During a post-earnings conference call, Chief Executive Julie Sweet said that customers “are more focused on cost resilience and many of them are having to make really hard choices.”


According to Sweet, Accenture’s strategy and consultancy business will decline marginally in the company’s second quarter. She said that although customers are still investing in technology, cloud services, and cost-cutting projects, marketing and advertising campaigns are on the decline, with retailers scaling down significantly.

Accenture expects sales to range between $15.2 billion and $15.8 billion in the second quarter. According to Refinitiv, analysts projected $15.6 billion on average.

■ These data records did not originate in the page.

DFT results

Crystal  Space group  Method  Stiffness coefficient c11 [GPa]  Stiffness coefficient c12 [GPa]  Stiffness coefficient c13 [GPa]  Stiffness coefficient c22 [GPa]  Stiffness coefficient c23 [GPa]  Stiffness coefficient c33 [GPa]
La6Bi3Sb2Se  C2/m  r2SCAN+rVV10  133  18.3  21.8  99.5  55.4  94.9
DFT results

* PtNi (R-3m): LDA electronic density of states near the Fermi level (within about 0.2 eV) 1.658 states/eV per atom, average v_F 3.087 10⁵ m/s, spin polarisation in the vicinity of the Fermi level -59.40 %, largest atomic spin magnetic moment 0.716 μ_B; vs lab value: Ni0.5Pt0.5 (alloy, Fm-3m): ordered moment 0.28 μB (for Ni, magnetic diffuse neutron scattering)
* CF2OS (P21/c, No. 14), -1.5% (010) biaxial strain: HSE06+D3 computed VBM–CBM gap 4.97 eV
* Be2Zn5S7 (R3m, No. 160), +3% biaxial (0001) strain at constant perpendicular cell length: PBEsol+D4 direction-averaged hole mass m_h (harmonic mean) 0.526 m_0, ΔE vs. the undeformed cell 18.33 meV atom⁻¹, mean in-plane normal stress in the tension-positive convention 5.261 GPa
* Pb2Hg2S3Te (Amm2, No. 38): SG4 direction-averaged hole mass m_h (harmonic mean) 1.127 m_0
* Nb2MoO8 (Cmm2, No. 35), +1% (001) biaxial strain: PBEsol (remark: doubtful: two programs disagree under PBEsol) ΔE vs. the undeformed cell 3.864 meV atom⁻¹
* CaLa3Au2Si2 (P1, No. 1): HSE06 electronic density of states near the Fermi level (within about 0.4 eV) 0.563 states/eV per atom
* UGa2 (P6/mmm, No. 191): PBEsol+SOC (remark: doubtful: the cell's symmetry or starting geometry may have kept it from a lower structure) electronic density of states near the Fermi level (within about 0.2 eV) 1.602 states/eV per atom, largest atomic spin magnetic moment 1.739 μ_B, max. abs. orbital moment on a single atom 1.045 μ_B; vs lab value: ordered moment 3 μB (for U, neutron diffraction)
* FePt2 (I41/amd, No. 141): PBEsol (remark: not the ground state) volume per atom 14.0 Å³ per atom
DFT results

Compound & Space group & Case & Theory & Remark & Result & measured \\
\hline
B$_4$Mn$_3$ & Immm & - & PET-OMATPES (a learned potential that was trained on r²SCAN), at its own relaxed structure and not DFT's & - & volume 8.1 Å³ per atom & volume = 8.24 Å³/atom (diffraction) \\
C14 Al$_2$Hf & P6$_3$/mmc & - & revPBE & - & formation energy -0.44 eV/atom & - \\
cubic Ba$_2$O$_6$TaY & - & - & r²SCAN+D3 & of the electrons alone, at long wavelengths & index of refraction 2.06; optical birefringence 0.000 & - \\
TbB4 & P4/mbm & - & AM05 & - & volume 10.0 Å³ per atom & volume = 10.22 Å³/atom (diffraction) \\
K$_2$S$_5$Sn$_2$ & C2/c & cell and ions relaxed in r2SCAN+rVV10 & DD-r²SCANH with spin-orbit coupling & - & calculated direct gap E$_g$^dir 3.21 eV & - \\
tetragonal BiClO & - & - & PBE0 & - & calculated direct gap E$_g$^dir 4.96 eV & smallest direct gap = 3.5 eV (298 K, optical absorption) \\
EuGa$_2$Se$_4$ & Fddd & - & PBEsol & - & formation energy -1.02 eV/atom & - \\
strontianite (SrCO3) & Pnma & - & PBE0 & - & elastic stiffness constant C$_{33}$ 104 GPa; elastic stiffness constant C$_{44}$ 35.8 GPa; elastic stiffness constant C$_{66}$ 25.6 GPa & - \\
ilmenite-type MgO$_3$Ti & - & - & optB86b-vdW & - & effective isotropic shear modulus μ 89.2 GPa; polycrystalline elastic modulus E 228 GPa; polycrystalline Poisson's ratio ν 0.276; elastic stiffness constant C$_{11}$ 325 GPa; elastic stiffness constant C$_{12}$ 137 GPa; elastic stiffness constant C$_{13}$ 88.5 GPa & - \\
Heusler Co$_2$SiTi & - & - & vdW-DF2 & - & magnetic moment 0.50 μB per atom & saturation moment per atom = 0.49 μB (L2_1) \\
MnGeO3 & Pbca & - & r2SCAN & - & lattice parameter along the a axis 5.473 Å; unit-cell parameter b 19.322 Å; c-axis lattice parameter 9.256 Å & a = 5.437, b = 19.245, c = 9.228 Å (diffraction, on the paper's own axes) \\
spinel CdIn$_2$O$_4$ & - & single point on the r2SCAN geometry & QSGW & - & calculated direct gap E$_g$^dir 4.20 eV & - \\
cubic CaO$_3$Ti & - & - & PET-OMat (a learned potential that was trained on PBE), at its own relaxed structure and not DFT's & - & formation energy -3.07 eV/atom & CaO3Ti (orthorhombic perovskite, Pnma): formation enthalpy = -1660.6 kJ/mol (298 K) \\
rutile F$_2$Mn & P4$_2$/mnm & structure from r2SCAN with a Hubbard U correction & HSE06 & - & calculated direct gap E$_g$^dir 4.84 eV & band gap = 9.0 eV (rutile) \\
SrZrO3 & Pnma & - & PBE0 & - & calculated direct gap E$_g$^dir 6.13 eV & - \\
LiIn & Fd-3m & - & MS2 & - & elastic stiffness constant C$_{33}$ 43.8 GPa; elastic stiffness constant C$_{44}$ 30.9 GPa; elastic stiffness constant C$_{66}$ 30.9 GPa & C44 = 26.66 GPa (single crystal, 293 K, ultrasonic) \\
galena (PbS) & Fm-3m & - & vdW-DF-cx & - & effective isotropic shear modulus μ 32.7 GPa; polycrystalline elastic modulus E 83.1 GPa; polycrystalline Poisson's ratio ν 0.271; elastic stiffness constant C$_{11}$ 152 GPa; elastic stiffness constant C$_{12}$ 14.6 GPa; elastic stiffness constant C$_{13}$ 14.6 GPa & shear modulus = 33 GPa (cubic, 293 K, polycrystal average from single-crystal data), Young's modulus = 84 GPa (cubic, polycrystal, 293 K, isotropic average from single-crystal data), Poisson's ratio = 0.267 (treated as isotropic solid), C11 = 127 GPa (galena, single crystal, 298 K), C12 = 29.8 GPa (300 K) \\
Li2SiO3 & Cmc21 & - & rev-vdW-DF2 & - & volume 9.9 Å³ per atom & volume = 9.84 Å³/atom (diffraction) \\
BrIn & Cmcm & - & r²SCANh & - & ε$_s$ 52.6 & static permittivity = 34.7 \\
Ba$_3$Er$_2$P$_4$S$_{16}$ & Pbcn & - & rVV10 & - & volume 25.0 Å³ per atom & volume = 24.56 Å³/atom (293 K, diffraction) \\
orthorhombic Bi$_2$S$_3$ & - & - & PBEsol, harmonic, on the crystal relaxed again in that & - & highest Γ-point phonon frequency including LO-TO splitting 289 1/cm & - \\
hcp Re & P63/mmc & - & BLYP & - & volume 15.5 Å³ per atom & volume = 14.71 Å³/atom (diffraction) \\
spessartine (Al$_2$Mn$_3$O$_{12}$Si$_3$) & - & - & BLYP & in its own antiferromagnetic order & magnetic moment 0.00 μB per atom & - \\
Au$_2$Er & I4/mmm & - & LDA & - & lattice parameter along the a axis 3.611 Å; c-axis lattice parameter 8.775 Å & a = 3.665, c = 8.932 Å (CaC2 type) \\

DFT results

We ran the bands' velocities (r2SCAN, with PBEsol's spin-orbit correction) on Rh₂Sn₃ (space group #194) and found that its plasma energy in r2SCAN, with any correction for spin-orbit coupling is 5.22 eV.
We ran the bands' velocities (r2SCAN, with PBEsol's spin-orbit correction) on Zr₂SiSb₃ (space group #115) and found that its plasma energy in r2SCAN, with any correction for spin-orbit coupling is 3.20 eV.
When YAuIn₂ (space group #63) (spin-orbit: if heavy) is calculated with the bands' velocities (r2SCAN, with PBEsol's spin-orbit correction), the plasma energy in r2SCAN, with any correction for spin-orbit coupling is 3.72 eV.
We ran the bands' velocities (r2SCAN, with PBEsol's spin-orbit correction) on HfPtAl (space group #189) and found that its plasma energy in r2SCAN, with any correction for spin-orbit coupling is 3.27 eV.
When PtAg₈ (space group #139) is calculated with the bands' velocities (r2SCAN, with PBEsol's spin-orbit correction), the plasma energy in r2SCAN, with any correction for spin-orbit coupling is 6.41 eV.
We ran the bands' velocities (r2SCAN, with PBEsol's spin-orbit correction) on Hf₆CoSb₂ (space group #189) and found that its plasma energy in r2SCAN, with any correction for spin-orbit coupling is 3.29 eV.
We ran the bands' velocities (r2SCAN, with PBEsol's spin-orbit correction) on Sc3HfN4 (space group Pm-3m) (spin-orbit: if heavy) and found that its plasma energy in r2SCAN, with any correction for spin-orbit coupling is 5.06 eV.
We ran the bands' velocities (r2SCAN, with PBEsol's spin-orbit correction) on HfNb3C4 (space group Pm-3m) and found that its plasma energy in r2SCAN, with any correction for spin-orbit coupling is 6.73 eV.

Last month, competitor Cognizant lowered its yearly sales and profit forecast, citing rising expenses and contract losses. According to Morningstar analyst Julie Sharma, demand for new consulting contracts will be lower in fiscal 2023.

Great earnings despite forecast

“We think generally, caution will persist – leading to delays in decision making, and that spending will be the softest in smaller deals over larger deals, where hitting the pause button has more repercussions”, Sharma added.

The weak outlook overshadowed the company’s higher-than-expected revenue and earnings in its first quarter, which ended on November 30. Sales rose 5 percent to $15.7 billion, beating analyst expectations of $15.6 billion.

Adjusted earnings per share also performed well, hitting $3.08 per share compared to the average estimate of $2.91 per share.